Fox was indicted for first degree murder on Thursday, May 24, and his trial began the following Wednesday. Fox's court-appointed lawyer did not deny his client's guilt but argued that there were mitigating factors. He said Fox loved Mrs. Rose, even though she was a dissolute woman, and that his client's original story to Arnold that he had killed Howard because Howard had struck or tried to strike Mrs. Rose was the true story. Fox had only changed his story to try to protect her from involvement in the crime, and he had acted out of passion, not out of greed or revenge as the other theories of the crime held. The presentation of evidence ended late that same night, and the jury retired to deliberate. The next morning, May 25, they announced a verdict of guilty. Fox's lawyer immediately asked for a new trial, partly on the basis that, during jury deliberations, someone had tossed a hangman's noose into the jury room. The judge overruled the motion and sentenced Fox to be hanged from the neck until dead on July 18, 1883. The case was then appealed to the Missouri Supreme Court, which issued a stay of execution until October, so as to give time for the appeal to be considered. The verdict was affirmed later the same year, and the execution reset for December 28.

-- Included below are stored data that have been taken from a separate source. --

First-principles data

* TiCu in P$\bar{6}$m2, at 4.5 GPa: r²SCAN change in cell volume -3.544 %
* spinel CoRh$_{2}$O$_{4}$, at 4 GPa: GGA-PBE largest atomic spin magnetic moment 2.230 μB; vs lab value: CoRh2O4 (Fd-3m): ordered moment 3.11 μB (for Co, at 4 K, by neutron diffraction, on a powder)
* Mg$_{4}$AlNbO$_{8}$ in I$\bar{4}$, sheared by +2.25% between the [001] and [100] axes: GGA-PBE computed minimum direct band gap 3.544 eV
* Li$_{3}$Al$_{5}$ in P2/m: GGA-PBEsol (remark: doubtful) density of states N(E) averaged over approximately E$_{F}$ ± 0.2 eV 0.382 states/eV per atom
* SrTiO$_{3}$ in P4mm: SevenNet-l3i5+D3(BJ) (machine-learned potential) (remark: without LO-TO splitting) highest optical phonon frequency at Γ 533 cm-1; vs lab value: SrTiO3 (cubic perovskite, Pm-3m): highest zone-centre phonon 544 cm⁻¹ (single crystal, 300 K, infrared ellipsometry)
* KAsCO in R3m: DFT-LDA computed bandgap 2.50 eV
* HfCoNiSi2 in C2: GGA-PBE net spin moment 0.04 μB per atom
* delafossite CuInO$_{2}$: DFT-LDA (remark: doubtful) m$_{h}$* (harmonic average over directions) 2.518 m₀
* ReO3-type AlF$_{3}$: r²SCAN (remark: doubtful) m$_{h}$* (harmonic average over directions) 2.229 m₀
* Ta$_{3}$W$_{3}$N$_{4}$ in P4mm, +2.25% axial strain in the [001] direction: r²SCAN average Poisson strain -0.472 %
* Sc$_{2}$AlN$_{3}$ in P$\bar{3}$m1, +1.6% axial strain in the [0001] direction: GW (G0W0@PBE) computed bandgap 1.41 eV
* HfTiN in Cmmm, -1% biaxial strain in the (010) plane: GGA-PBE longest N–neighbour distance in the first coordination sphere 2.223 angstrom, strain along the (010) plane normal 0.545 %
* PbHf$_{2}$SiO$_{8}$ in P2: CHGNet 0.3.0 (machine-learned potential) compression modulus 204 GPa
* Mg$_{2}$Zn$_{3}$S$_{3}$Se$_{2}$ in Cm, at the lattice parameters of Cd$_{2}$Zn$_{3}$S$_{3}$Se$_{2}$: DFT-LDA computed minimum direct band gap 1.330 eV
* Al3PAsSb in P3m1: PBE+D3 enthalpy of formation -0.37 eV atom⁻¹
* LaFe3Si2 in P6/mmm, on the lattice of LaRu3Si2: GGA-PBE computed bandgap 0.00 eV
* InSn in Cmme, at 1 GPa: GGA-PBE lattice parameter a 4.565 angstrom, cell parameter along the b axis 4.565 angstrom, cell parameter along the c axis 10.47 angstrom, crystallographic density D$_{x}$ 7.109 g/cc, average distance from each atom to its closest neighbor 3.228 angstrom, minimum first-shell distance around In 3.228 angstrom
* LuNbO$_{4}$ in Pmc2$_{1}$: MACE-MPA-0 (machine-learned potential) G$_{H}$ 64.17 GPa, Young's modulus (Voigt–Reuss–Hill average) 166.3 GPa, ν (Hill average) 0.296, speed of sound (longitudinal, polycrystalline) 5.428 km/s, v$_{t}$ (polycrystal) 2.922 km/s, Debye temperature Θ$_{D}$ from the average sound velocity 421.6 K
* Fe$_{7}$CoNi$_{6}$ in P4/mmm: GGA-PBEsol lattice parameter a 2.464 angstrom, cell parameter along the c axis 24.73 angstrom, crystallographic density D$_{x}$ 8.871 g/cc, average distance from each atom to its closest neighbor 2.464 angstrom, minimum first-shell distance around Co 2.464 angstrom, longest Co–neighbour distance in the first coordination sphere 2.473 angstrom
* ordered AlP$_{0.5}$As$_{0.5}$ in R3m, [0001] axis strained by +1%, remaining dimensions unchanged: HSE06@PBE computed bandgap 2.04 eV
* TaNbC in P2/m, -0.5% isotropic strain within the (001) plane: GGA-PBEsol longest C–neighbour distance in the first coordination sphere 2.182 angstrom, strain along the (001) plane normal 0.368 %
* Y$_{4}$PTe$_{3}$ in Pm$\bar{3}$m: GGA-PBE average volume per atom 27.7 Å^3/atom
* AlB2-type CaSi$_{2}$: GGA-PBEsol enthalpy of formation -0.36 eV atom⁻¹; vs lab value: CaSi2 (C12, R-3m): formation enthalpy -0.522 eV/atom (298 K)
* Sb$_{2}$TlP$_{3}$ in P$\bar{6}$m2: GGA-PBEsol crystallographic density D$_{x}$ 5.495 g/cc, average distance from each atom to its closest neighbor 2.553 angstrom, lattice parameter a 4.682 angstrom, cell parameter along the c axis 8.608 angstrom, mean distance d$_{avg}$ of the 5 nearest atoms from the Tl site 2.900 angstrom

Within GGA-PBE, In2GaSb3 (I-4m2) (remark: without LO-TO splitting) is found to have a top optical phonon of 192 cm⁻¹.
A freestanding sheet of HfBr<sub>2</sub> (hafnium dibromide) was studied in WC, where its mean electron mass equals 0.39 electron masses.
gray tin (tin) (-0.5% biaxial strain in the (001) plane) was studied in MACE-MPA-0 (machine-learned potential), where its energy relative to the unstrained cell equals 0.235 meV/atom and its mean in-plane stress, positive in tension equals -0.211 GPa.
Within PET-MAD-S 1.6 (machine-learned potential), Ta<sub>2</sub>NbWAl<sub>12</sub> (No. 47) is found to have a volume of 15.4 Å³ per atom.
Within PBE+D3, AgCuAl2S4 (I-4) is found to have an energy of formation of -0.91 eV per atom.
ScInGeS (P3m1) was studied in vdW-DF-cx, where its density of states within about 0.2 eV of the Fermi level equals 0.227 states/eV per atom and its mean Fermi velocity equals 2.811 10⁵ m/s.
NaSnS<sub>2</sub> (No. 74) was studied in GGA-PBE (remark: doubtful: it includes the strain energy of another functional's geometry), where its energy relative to the R-3m order equals -1.568 meV/atom.
Within PET-OMat-S (machine-learned potential), MnCoPtPd (No. 25) is found to have a volume of 14.1 Å³ per atom.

Calculations on the gas-phase reaction ZrBr(NMe2)3 → ZrBr(NMe2)2 + NMe2 with PBE0-D3(BJ) yield a Zr-N distance to the leaving ligand in the reactant of 2.019 Å, a total Wiberg-Mayer bond order to the leaving ligand of 1.04, a relaxed force constant of the bond that breaks of 307 N/m, a Bader charge on the leaving ligand in the reactant of -0.54 e and an electronic dissociation energy to unrelaxed fragments of 403 kJ/mol.

With PBE0-D3(BJ), we obtain for the gas-phase reaction Zr(NiPr2)(OMe)3 → Zr(OMe)3 + NiPr2 a Zr-N distance to the leaving ligand in the reactant of 2.038 Å, a total Wiberg-Mayer bond order to the leaving ligand of 0.94, a relaxed force constant of the bond that breaks of 287 N/m, a Bader charge on the leaving ligand in the reactant of -0.57 e and an electronic dissociation energy to unrelaxed fragments of 391 kJ/mol.

Calculations on the gas-phase reaction Zr(OMe)4(NMe3) → Zr(OMe)4 + NMe3 with PBE0-D3(BJ) yield a Zr-N distance to the leaving ligand in the reactant of 2.508 Å, a total Wiberg-Mayer bond order to the leaving ligand of 0.23, a relaxed force constant of the bond that breaks of 63 N/m, a Bader charge on the leaving ligand in the reactant of 0.06 e and an electronic dissociation energy to unrelaxed fragments of 109 kJ/mol.

With PBE0-D3(BJ), we obtain for the gas-phase reaction ZrCl3(NEt2) → ZrCl3 + NEt2 a Zr-N distance to the leaving ligand in the reactant of 1.967 Å, a total Wiberg-Mayer bond order to the leaving ligand of 1.15, a relaxed force constant of the bond that breaks of 366 N/m, a Bader charge on the leaving ligand in the reactant of -0.42 e and an electronic dissociation energy to unrelaxed fragments of 416 kJ/mol.

With PBE0-D3(BJ), we obtain for the gas-phase reaction ZrCp2(NH2)2 → ZrCp2(NH2) + NH2 a Zr-N distance to the leaving ligand in the reactant of 2.080 Å, a total Wiberg-Mayer bond order to the leaving ligand of 0.96, a relaxed force constant of the bond that breaks of 248 N/m, a Bader charge on the leaving ligand in the reactant of -0.62 e and an electronic dissociation energy to unrelaxed fragments of 381 kJ/mol.

With PBE0-D3(BJ), we obtain for the gas-phase reaction ZrCl3(NHMe) → ZrCl3 + NHMe a Zr-N distance to the leaving ligand in the reactant of 1.978 Å, a total Wiberg-Mayer bond order to the leaving ligand of 1.17, a relaxed force constant of the bond that breaks of 355 N/m, a Bader charge on the leaving ligand in the reactant of -0.47 e and an electronic dissociation energy to unrelaxed fragments of 416 kJ/mol.

With PBE0-D3(BJ), we obtain for the gas-phase reaction ZrF4(NH3) → ZrF4 + NH3 a Zr-N distance to the leaving ligand in the reactant of 2.458 Å, a total Wiberg-Mayer bond order to the leaving ligand of 0.29, a relaxed force constant of the bond that breaks of 79 N/m, a Bader charge on the leaving ligand in the reactant of 0.09 e and an electronic dissociation energy to unrelaxed fragments of 118 kJ/mol.

Calculations on the gas-phase reaction Zr(NH2)3(NMe2) → Zr(NH2)3 + NMe2 with PBE0-D3(BJ) yield a Zr-N distance to the leaving ligand in the reactant of 2.029 Å, a total Wiberg-Mayer bond order to the leaving ligand of 1.00, a relaxed force constant of the bond that breaks of 286 N/m, a Bader charge on the leaving ligand in the reactant of -0.57 e and an electronic dissociation energy to unrelaxed fragments of 390 kJ/mol.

{"compound": "W3Ti2Si2C7", "space_group": "R3m", "system": "+2% uniaxial strain along [0001]", "method": "PET-OMat-S (machine-learned potential)", "elastic strain energy [meV atom⁻¹]": 3.872, "axial stress under uniaxial loading (tensile positive) [GPa]": 5.275}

On December 27, the day before the scheduled execution, Fox was interviewed in his cell at the Nevada jail. He blamed his downfall on "whiskey and bad women." In addition, he said that he had gotten married too young and had married a woman to whom he was "too closely related." He and his wife were too much alike and, therefore, couldn't get along. The main reason he offered for his wayward life and for the murder of Howard, however, was simply that "Something has always been wrong with my head." Fox said he still loved Mrs. Rose but that she had not treated him right since he had been locked up. She had not visited him or even answered any of the letters he had written to her.
As many as 20,000 people poured into Nevada on December 28, and about 10,000 actually witnessed the hanging, which was staged from a gallows erected near the scene of the crime. The execution, according to one newspaper report, went off very smoothly and without "the usual painful preliminaries." Fox walked firmly up the steps to his doom and went immediately to the trap. At Fox's request, there was no clergy present, and the condemned man gave no lengthy speech, looking out over the crowd and saying only "Goodbye, boys" before the cap was placed over his head and he was swung into eternity.